Is There a Better Word?

What do you do when saying “I accept evolution” doesn’t convey the overwhelming weight of the evidence to support it?

You can read the punchline here, by the way.

Every high school science teacher should just put the same question at the end of every test, regardless of the chapter: “In the scientific community, what does ‘theory’ mean?” Maybe then, it would sink in…

(via Calamities of Nature — thanks to J B for the link!)

About Hemant Mehta

Hemant Mehta is the editor of Friendly Atheist, appears on the Atheist Voice channel on YouTube, and co-hosts the uniquely-named Friendly Atheist Podcast. You can read much more about him here.

  • http://www.facebook.com/AnonymousBoy Larry Meredith

    also as you once pointed out in an article before, ask them in the test to explain micro and macro evolution and the evidence for both.

    • Anonymous

      Grr.  micro-macro-.  It’s the same thing. 

    • Darwin’s Dagger

      Macro-evolutionary speciation requires tens of thousands to millions of years. You’ve never seen it because it takes too long to occur within the lifespan of a single human (or the 250+ years we’ve been making careful enough observations to measure such a change). Still, there is plenty of evidence for so called macro-evolution. We call them fossils.

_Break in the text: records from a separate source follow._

Formula, Space group, System, Theory, Remark, Result
MgSnO3 (magnesium metastannate), #148, Vac_O center, ML-r²SCAN with HSE06 band edges, further charges may be stable, transition level ε(0/+1) measured from the VBM 2.73 eV
amorphous Zr22.7Al12.8O64.5, -, -, ML-DFT (r2SCAN), a learned potential made the glass, εs 18.5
Estimates from a network trained on simulations for possibly hypothetical materials (not first-principles results):

When La(001)/MgF₂(101) (rutile type) is calculated with ML-r2SCAN+rVV10 with HSE06 band edges, the n-type barrier height is 1.79 eV.
We ran ML-RPBE on the (0001) surface plane of Rh₃Mn [R3̄m] and found that its adsorption energy of atomic nitrogen at the GGA-RPBE level is -0.38 eV.
We ran ML-r²SCAN on amorphous SiO2/HfO2 with an oxide layer of 50% Ba and 50% Mo (remark: a learned potential made the glass; this method failed a lab check; the HfO2 is largely crystalline) and found that its shift in threshold voltage is -0.851 V.
When a-LaSiZrON (22.4 at.% La, 11.8 at.% Si, 5.1 at.% Zr, 47.4 at.% O and 13.4 at.% N) is calculated with ML-r2SCAN+rVV10 (remark: a learned potential made the glass), the dens. is 5.38 g cm⁻³.
When the amorphous SiO₂/HfO₂ interface modified by an oxide layer of 75 at.% Th and 25 at.% P on a cation basis is calculated with ML-r²SCAN (remark: a learned potential made the glass; this method failed a lab check; the HfO2 is largely crystalline), the shift in threshold voltage is -0.412 V.
We ran ML-r2SCAN+rVV10 on a-SiLaZrON (22.4 at.% Si, 11 at.% La, 4.6 at.% Zr, 45.3 at.% O and 16.8 at.% N) (remark: a learned potential made the glass) and found that its elastic modulus (E) is 99 GPa.
When the neutral N vacancy (V_N) in Y₄TiN₅ [C2/m] (N-rich conditions) is calculated with ML-r²SCAN, the formation energy is 3.75 eV.
When monolayer PtS2 on Nb(100) is calculated with ML-r2SCAN+rVV10 with HSE06 band edges (remark: this method failed a lab check), the n-type barrier height is 2.01 eV.
When ML ZrS₂ contacted by TiC(100) is calculated with ML-r2SCAN+rVV10 with HSE06 band edges (remark: this method failed a lab check), the n-type barrier height is 0.30 eV.
When the (13-1) surface of Ti2Ta2C3 [C2/m] is calculated with ML-r²SCAN, the work function is 3.90 eV.
We ran ML-r²SCAN on Ca₅Sc₅Zn₇Fe [I4/mcm] and found that its plasma energy is 2.15 eV.
When ML GeS contacted by AuAl₂(111) is calculated with ML-r2SCAN+rVV10, the ideal work of separation (unrelaxed) is 1.24 J m⁻².
We ran ML-HSE06+SOC on the junction between Cd₀.₅₆₂₅Zn₀.₄₃₇₅Se and Al₀.₃₁₂₅In₀.₆₈₇₅As, strained to AlAs₀.₃₇₅Sb₀.₆₂₅ (001) (remark: this method failed a lab check) and found that its conduction band step from the first layer to the second layer is 0.02 eV.
We ran ML-HSE06 on a-SiYTiON (18.6 at.% Si, 15.5 at.% Y, 5.5 at.% Ti, 38 at.% O and 22.3 at.% N) (remark: a learned potential made the glass) and found that its predicted bandgap energy with band tails included is 3.41 eV.
We ran ML-r2SCAN+rVV10 on the (210) surface plane of BaSrAuP [F4̄3m] and found that its surface formation energy is 0.76 J m⁻².
We ran ML-r²SCAN on Sc₆CrAu₂ [P6̄2m] and found that its bulk modulus K is 76 GPa.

      If that doesn’t work, you hit the person in the face with a trilobite ;). 

      • Anonymous

        If you define species strictly by the ability and inclination to breed, you can grow different species of fruit flies in the lab, simply by raising them on different food

    • Anonymous

      How about, what evidence do you have that there is a mechanism that prevents descendants from being so much changed from their ancestors that they are speciated from them?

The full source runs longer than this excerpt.